> Page excerpt
REPRESENTATIONS AND WARRANTIES.

Intermediary represents and warrants the following:

 

  A.

It is a corporation, partnership, national association or other entity duly organized and validly existing in good standing under the laws of the jurisdiction in which it is organized.

 

  B.

The execution and delivery of this Agreement and the performance of the transactions contemplated hereby have been duly authorized by all necessary action and all other authorizations and approvals (if any) required for the lawful execution and delivery of this Agreement and its performance hereunder have been obtained.

 

  C.

Upon execution and delivery of this Agreement it will constitute a valid and binding agreement, enforceable in accordance with its terms.

 

  D.

It is either (i) a member in good standing of the FINRA or (ii) exempt under federal and state securities laws from registration as a broker or dealer;

 

  E.

It has been duly authorized by proper corporate action to enter into this Agreement and to perform obligations hereunder, evidence of which corporate action shall be properly maintained and made part of Intermediary’s corporate records.

> Required tasks
- 1) According to the representations and warranties, where must evidence of the corporate action authorizing Intermediary to enter into the Agreement be kept?
- 2) Using item D of the representations and warranties, explain in one or two sentences how Intermediary could make that warranty truthfully without being a member in good standing of the FINRA.

> Dataset excerpt
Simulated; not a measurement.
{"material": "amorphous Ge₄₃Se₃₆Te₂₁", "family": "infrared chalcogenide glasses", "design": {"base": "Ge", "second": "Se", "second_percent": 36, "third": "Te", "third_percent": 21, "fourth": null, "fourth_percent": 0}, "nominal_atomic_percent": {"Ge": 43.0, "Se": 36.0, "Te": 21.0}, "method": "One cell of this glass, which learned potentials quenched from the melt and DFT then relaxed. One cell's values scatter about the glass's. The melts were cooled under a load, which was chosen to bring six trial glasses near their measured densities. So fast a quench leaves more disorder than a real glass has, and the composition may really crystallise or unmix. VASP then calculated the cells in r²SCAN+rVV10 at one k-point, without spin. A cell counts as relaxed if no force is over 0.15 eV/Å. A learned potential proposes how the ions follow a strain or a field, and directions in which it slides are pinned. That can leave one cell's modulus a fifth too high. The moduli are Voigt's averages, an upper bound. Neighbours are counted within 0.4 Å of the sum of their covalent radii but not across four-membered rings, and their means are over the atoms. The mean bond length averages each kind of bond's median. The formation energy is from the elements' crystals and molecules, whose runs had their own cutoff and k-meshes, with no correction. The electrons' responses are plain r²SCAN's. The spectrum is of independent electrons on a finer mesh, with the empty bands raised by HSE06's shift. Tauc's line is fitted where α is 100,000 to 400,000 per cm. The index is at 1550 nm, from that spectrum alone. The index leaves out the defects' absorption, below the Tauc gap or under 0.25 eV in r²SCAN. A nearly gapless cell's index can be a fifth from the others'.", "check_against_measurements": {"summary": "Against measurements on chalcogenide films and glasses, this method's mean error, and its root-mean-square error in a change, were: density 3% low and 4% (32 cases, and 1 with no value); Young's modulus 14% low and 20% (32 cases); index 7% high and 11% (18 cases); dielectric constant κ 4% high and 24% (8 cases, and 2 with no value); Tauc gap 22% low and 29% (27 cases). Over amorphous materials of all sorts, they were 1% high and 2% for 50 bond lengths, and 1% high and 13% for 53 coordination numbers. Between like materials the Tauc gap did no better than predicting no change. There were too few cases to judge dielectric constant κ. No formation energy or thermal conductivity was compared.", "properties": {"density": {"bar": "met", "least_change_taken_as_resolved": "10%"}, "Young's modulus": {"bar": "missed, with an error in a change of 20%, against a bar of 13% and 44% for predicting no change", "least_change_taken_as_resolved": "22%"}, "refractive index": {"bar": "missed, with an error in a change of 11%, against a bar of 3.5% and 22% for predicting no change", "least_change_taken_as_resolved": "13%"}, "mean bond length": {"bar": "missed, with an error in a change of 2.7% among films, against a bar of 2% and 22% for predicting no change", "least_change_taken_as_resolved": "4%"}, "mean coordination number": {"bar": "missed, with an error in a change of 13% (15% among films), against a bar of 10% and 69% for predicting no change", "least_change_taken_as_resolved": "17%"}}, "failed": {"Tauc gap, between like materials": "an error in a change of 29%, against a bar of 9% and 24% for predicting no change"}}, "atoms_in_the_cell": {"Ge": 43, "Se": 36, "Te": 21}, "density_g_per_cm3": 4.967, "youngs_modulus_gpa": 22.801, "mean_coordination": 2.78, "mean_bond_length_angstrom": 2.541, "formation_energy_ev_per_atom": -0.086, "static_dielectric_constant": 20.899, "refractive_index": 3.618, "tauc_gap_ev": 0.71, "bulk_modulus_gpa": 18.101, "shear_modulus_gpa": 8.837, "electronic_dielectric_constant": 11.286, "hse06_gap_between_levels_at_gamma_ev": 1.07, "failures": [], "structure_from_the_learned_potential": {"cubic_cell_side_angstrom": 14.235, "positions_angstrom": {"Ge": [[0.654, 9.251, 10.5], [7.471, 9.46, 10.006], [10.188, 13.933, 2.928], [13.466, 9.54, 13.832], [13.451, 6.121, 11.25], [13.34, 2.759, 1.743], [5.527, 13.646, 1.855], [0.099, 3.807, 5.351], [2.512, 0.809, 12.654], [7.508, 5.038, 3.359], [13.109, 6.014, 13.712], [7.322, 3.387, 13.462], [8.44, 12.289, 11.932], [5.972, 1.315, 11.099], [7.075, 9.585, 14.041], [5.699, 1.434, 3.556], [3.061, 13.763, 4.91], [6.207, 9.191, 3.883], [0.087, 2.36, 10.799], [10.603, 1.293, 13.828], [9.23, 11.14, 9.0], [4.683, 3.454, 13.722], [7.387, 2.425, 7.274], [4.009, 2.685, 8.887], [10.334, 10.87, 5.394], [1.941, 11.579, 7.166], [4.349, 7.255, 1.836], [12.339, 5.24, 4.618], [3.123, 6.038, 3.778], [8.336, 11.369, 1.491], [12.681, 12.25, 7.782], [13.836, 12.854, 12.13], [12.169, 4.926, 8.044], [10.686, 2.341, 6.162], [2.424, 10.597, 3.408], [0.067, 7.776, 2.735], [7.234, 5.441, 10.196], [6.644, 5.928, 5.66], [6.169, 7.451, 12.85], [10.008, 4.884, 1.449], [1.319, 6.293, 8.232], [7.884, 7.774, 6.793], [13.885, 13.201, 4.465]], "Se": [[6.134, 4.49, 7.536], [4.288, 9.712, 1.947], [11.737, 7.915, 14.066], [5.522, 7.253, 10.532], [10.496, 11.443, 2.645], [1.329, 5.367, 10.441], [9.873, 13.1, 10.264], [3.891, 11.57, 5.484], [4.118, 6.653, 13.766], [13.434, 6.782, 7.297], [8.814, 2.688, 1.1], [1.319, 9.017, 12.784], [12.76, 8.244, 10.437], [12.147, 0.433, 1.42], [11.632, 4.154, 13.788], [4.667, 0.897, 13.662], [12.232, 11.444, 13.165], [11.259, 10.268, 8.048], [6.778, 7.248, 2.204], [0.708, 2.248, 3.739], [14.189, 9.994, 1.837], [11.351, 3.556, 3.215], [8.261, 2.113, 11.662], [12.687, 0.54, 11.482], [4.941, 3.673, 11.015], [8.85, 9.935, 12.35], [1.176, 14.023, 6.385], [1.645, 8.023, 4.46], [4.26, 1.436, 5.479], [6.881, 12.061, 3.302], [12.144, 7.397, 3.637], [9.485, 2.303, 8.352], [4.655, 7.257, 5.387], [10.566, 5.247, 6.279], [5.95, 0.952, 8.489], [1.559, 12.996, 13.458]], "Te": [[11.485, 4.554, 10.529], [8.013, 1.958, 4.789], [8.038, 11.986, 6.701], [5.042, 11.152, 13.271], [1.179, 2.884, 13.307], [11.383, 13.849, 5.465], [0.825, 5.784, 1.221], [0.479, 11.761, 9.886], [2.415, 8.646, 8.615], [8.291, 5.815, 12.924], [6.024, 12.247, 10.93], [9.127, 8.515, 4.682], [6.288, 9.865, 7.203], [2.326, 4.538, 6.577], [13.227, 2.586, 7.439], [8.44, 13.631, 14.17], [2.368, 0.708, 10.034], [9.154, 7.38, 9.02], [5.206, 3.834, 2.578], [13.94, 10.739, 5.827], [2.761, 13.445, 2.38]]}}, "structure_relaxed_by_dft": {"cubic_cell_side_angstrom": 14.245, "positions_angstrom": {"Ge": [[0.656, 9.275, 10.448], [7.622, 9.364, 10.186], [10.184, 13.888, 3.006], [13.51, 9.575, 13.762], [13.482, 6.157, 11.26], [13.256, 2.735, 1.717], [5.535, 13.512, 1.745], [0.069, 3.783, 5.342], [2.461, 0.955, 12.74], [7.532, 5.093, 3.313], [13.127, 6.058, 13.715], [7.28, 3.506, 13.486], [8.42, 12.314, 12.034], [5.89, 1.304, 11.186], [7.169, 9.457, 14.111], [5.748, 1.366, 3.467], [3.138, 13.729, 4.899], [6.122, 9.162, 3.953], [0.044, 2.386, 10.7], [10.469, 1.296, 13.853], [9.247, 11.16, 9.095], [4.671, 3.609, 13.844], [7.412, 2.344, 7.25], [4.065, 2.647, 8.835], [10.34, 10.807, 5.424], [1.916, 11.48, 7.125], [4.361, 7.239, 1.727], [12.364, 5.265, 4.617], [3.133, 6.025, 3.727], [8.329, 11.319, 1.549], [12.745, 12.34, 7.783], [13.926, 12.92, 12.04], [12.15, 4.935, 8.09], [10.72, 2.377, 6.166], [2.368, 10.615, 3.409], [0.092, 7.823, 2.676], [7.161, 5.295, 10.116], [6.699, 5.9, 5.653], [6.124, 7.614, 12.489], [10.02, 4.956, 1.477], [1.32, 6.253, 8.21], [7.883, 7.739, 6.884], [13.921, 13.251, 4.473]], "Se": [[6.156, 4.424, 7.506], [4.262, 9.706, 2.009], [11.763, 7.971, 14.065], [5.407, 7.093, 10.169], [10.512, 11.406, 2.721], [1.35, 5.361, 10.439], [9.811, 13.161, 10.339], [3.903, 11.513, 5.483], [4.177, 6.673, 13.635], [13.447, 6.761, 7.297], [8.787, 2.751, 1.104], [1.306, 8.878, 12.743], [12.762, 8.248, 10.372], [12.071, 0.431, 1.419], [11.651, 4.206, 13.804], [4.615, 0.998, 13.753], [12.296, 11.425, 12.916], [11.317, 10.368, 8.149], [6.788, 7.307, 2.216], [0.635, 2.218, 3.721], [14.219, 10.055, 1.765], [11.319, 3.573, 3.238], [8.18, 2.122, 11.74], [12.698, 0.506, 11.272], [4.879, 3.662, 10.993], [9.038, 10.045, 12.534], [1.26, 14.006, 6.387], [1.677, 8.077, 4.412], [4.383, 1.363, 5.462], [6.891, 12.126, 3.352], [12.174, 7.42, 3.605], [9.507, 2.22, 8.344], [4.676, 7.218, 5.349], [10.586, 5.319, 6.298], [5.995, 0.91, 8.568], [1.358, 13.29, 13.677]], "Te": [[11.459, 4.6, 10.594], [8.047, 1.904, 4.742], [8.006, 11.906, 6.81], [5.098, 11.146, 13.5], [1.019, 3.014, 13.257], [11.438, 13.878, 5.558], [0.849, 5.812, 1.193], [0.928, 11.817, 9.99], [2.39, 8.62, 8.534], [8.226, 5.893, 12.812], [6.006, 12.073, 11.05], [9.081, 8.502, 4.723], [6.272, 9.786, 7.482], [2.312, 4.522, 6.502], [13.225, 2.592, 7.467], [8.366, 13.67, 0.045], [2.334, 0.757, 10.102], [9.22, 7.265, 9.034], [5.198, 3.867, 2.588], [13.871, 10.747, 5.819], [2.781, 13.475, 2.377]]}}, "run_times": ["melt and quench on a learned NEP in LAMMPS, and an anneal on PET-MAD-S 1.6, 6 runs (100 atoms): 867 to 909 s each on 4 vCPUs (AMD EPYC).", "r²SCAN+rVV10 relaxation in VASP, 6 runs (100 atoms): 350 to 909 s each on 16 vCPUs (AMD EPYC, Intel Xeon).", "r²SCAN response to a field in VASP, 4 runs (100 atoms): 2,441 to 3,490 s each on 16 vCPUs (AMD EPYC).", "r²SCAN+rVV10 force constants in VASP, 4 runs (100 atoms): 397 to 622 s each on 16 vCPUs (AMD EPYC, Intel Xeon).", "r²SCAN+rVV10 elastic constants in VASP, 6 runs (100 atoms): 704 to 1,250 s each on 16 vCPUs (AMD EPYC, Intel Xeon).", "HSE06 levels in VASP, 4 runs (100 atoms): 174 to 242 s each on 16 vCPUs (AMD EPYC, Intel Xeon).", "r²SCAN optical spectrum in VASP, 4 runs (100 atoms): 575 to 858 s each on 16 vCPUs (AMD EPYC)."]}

> Results of the tasks
- 1) It must be properly maintained and made part of Intermediary's corporate records.

- 2) Item D is worded as "either (i)" or "(ii)", so membership is only one of two alternatives. Intermediary could instead be exempt under federal and state securities laws from registration as a broker or dealer.